NOTE: Be selective about what metrics you scrape, scraping lots of metrics can be expensive, you may want to compare with AWS Cloudwatch Metrics streams, (though that can also be costly as, if not used selectively, it may deliver lots of metrics you are do not need).

NOTE: Cloudwatch APIs are rate limited, do not deploy multiple metrics lambdas running on the same schedule, the implementation supports environment variables to limit the concurrency for the different APIs e.g.
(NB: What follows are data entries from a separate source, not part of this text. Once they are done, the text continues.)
Rough figures, taken from calculations and perturbed at random.

With approximate r²SCAN+rVV10 with HSE06 band edges, the E_F − E_v at the interface for cubic SrPd2 (110) on a cubic GaN (110) substrate (remark: this method failed a lab check: a barrier's change between two metals on one substrate) is 2.2 eV.
Using approximate r²SCAN with HSE06 band edges, we find that the E_F − E_v at the interface for a film of crystalline ZrN on HfO2, with 4.5 O/nm² at the interface (remark: a learned potential made the glass; doubtful) is about 3.60 eV.
If you need the E_F − E_v at the interface for single-layer MoTe2/Pt (111) (remark: this method failed a lab check: a barrier's change between two contacts, against spectra), approximate r²SCAN+rVV10 with HSE06 band edges gives about 0.56 eV.
For tetragonal CuAu (101) on a monoclinic ZrO2 (110) substrate (remark: this method failed a lab check: a barrier's change between two metals on one substrate), approximate r²SCAN+rVV10 with HSE06 band edges gives the E_F − E_v at the interface as 3.37 eV.
This section concerns ZrSi2 on Si(110), with segregated Bi (remark: this method failed its lab check), whose E_F − E_v at the interface in approximate r²SCAN with HSE06 band edges is 0.3 eV.
Note that the approximate r²SCAN with HSE06 band edges E_F − E_v at the interface for the 4H-SiC (0001)–Pd3P interface (remark: this method failed its lab check) is 1.51 eV.
For the InAlP2 (110)–Gd interface (remark: this method failed a lab check: a barrier's change between two contacts on one III–V crystal; this method failed a lab check: a barrier's change between two nitrides or other such compounds on Si or Ge; 4f levels left out), the E_F − E_v at the interface at the approximate r²SCAN with HSE06 band edges level of theory is about 1.82 eV.
Within the approximate r²SCAN with HSE06 band edges approximation, the E_F − E_v at the interface for largely disordered NbTl on amorphous ZrO2 with 2 O/nm² between them (remark: a learned potential made the glass; doubtful) takes the value about 3.76 eV.
Based on approximate r²SCAN with hybrid band edges, the valence band offset (barrier for holes from WS2 into Si0.9Hf0.1O2) for amorphous Si0.9Hf0.1O2 on monolayer WS2 (remark: a learned potential made the glass; this method failed its lab check) is estimated at about 3.7 eV.
Here the E_F − E_v at the interface for the AlGaN2 (0001)–ZrVSi interface (remark: this method failed its lab check) is given by approximate r²SCAN with HSE06 band edges as 3.49 eV.
The approximate r²SCAN with HSE06 band edges number for the E_F − E_v at the interface of Ni2Si on Si(111), with segregated Zr (remark: this method failed its lab check) is 0.9 eV.
As for a film of Os3W on SiO2 (remark: a learned potential made the glass; doubtful), the E_F − E_v at the interface with approximate r²SCAN with HSE06 band edges comes out at about 4.63 eV.
Note on the 4H-SiC (0001)–TiSi interface (remark: this method failed its lab check): E_F − E_v at the interface with approximate r²SCAN with HSE06 band edges is 2.00 eV.
Entry for amorphous Sc0.7Mg0.3O0.82N0.35 on monolayer WS2 (remark: a learned potential made the glass; this method failed its lab check): approximate r²SCAN with hybrid band edges valence band offset (barrier for holes from WS2 into Sc0.7Mg0.3O0.82N0.35) = about -0.8 eV.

TAGGING_API_CONCURRENCY (by account/region)

NOTE: In the first iteration of this function we're passing the scrape config as a lambda environment variable, there is a total size limit of 4KB for lambda environment variables, if you need more config, the function will need to be updated to support config from s3 or another source.

variables

name	description	default
region	region in which the lambda will be deployed, used to select lambda layers	eu-west-2
name	lambda function name
logs_kms_key_arn	kms_key arn to encrypt the lambda cloudwatch log group, (nb. you'll need to allow cloudwatch access to this kms key)	null
scrape_config	json scrape config, see usage below for an example
environment	additional environment variables for the lambda	{}
policy_json	additional policy json attached to the lambda	null
alarm_actions	actions to execute if the lambda triggers an ALARM state (e.g. on error), for example this could be an SNS topi arn to publish to	[]
timeout	lambda function timeout in secons, consider this in relation to your schedule expression, if you're trying to scrape a lot of metrics, you may need to scrape less frequently, to avoid overlapping executions	20
memory_size	lambda function memory allocation in MiB	128
alarm_description	description for an alarm, if null defaults to `"${var.name} invocation error"`	null
schedule_expression	metrics collection schedule .. either cron(...) or rate(..) e.g. rate(1 minute), if null the lambda will not be scheduled	null
enable_lambda_insights	attaches the lambda insights lambda layer	false
lambda_insights_layer_version	layer version from https://docs.aws.amazon.com/AmazonCloudWatch/latest/monitoring/Lambda-Insights-extension-versionsx86-64.html	56
queue_arn	SQS queue arn to which the metrics will be delivered
queue_url	SQS queue url (url or the same queue as the `queue_arn` )
max_concurrency	lambda function max concurrency	1

usage

module "aws-metrics" {

  source = "git::https://github.com/NHSDigital/terraform-aws-metrics-lambda?ref=<git-sha>"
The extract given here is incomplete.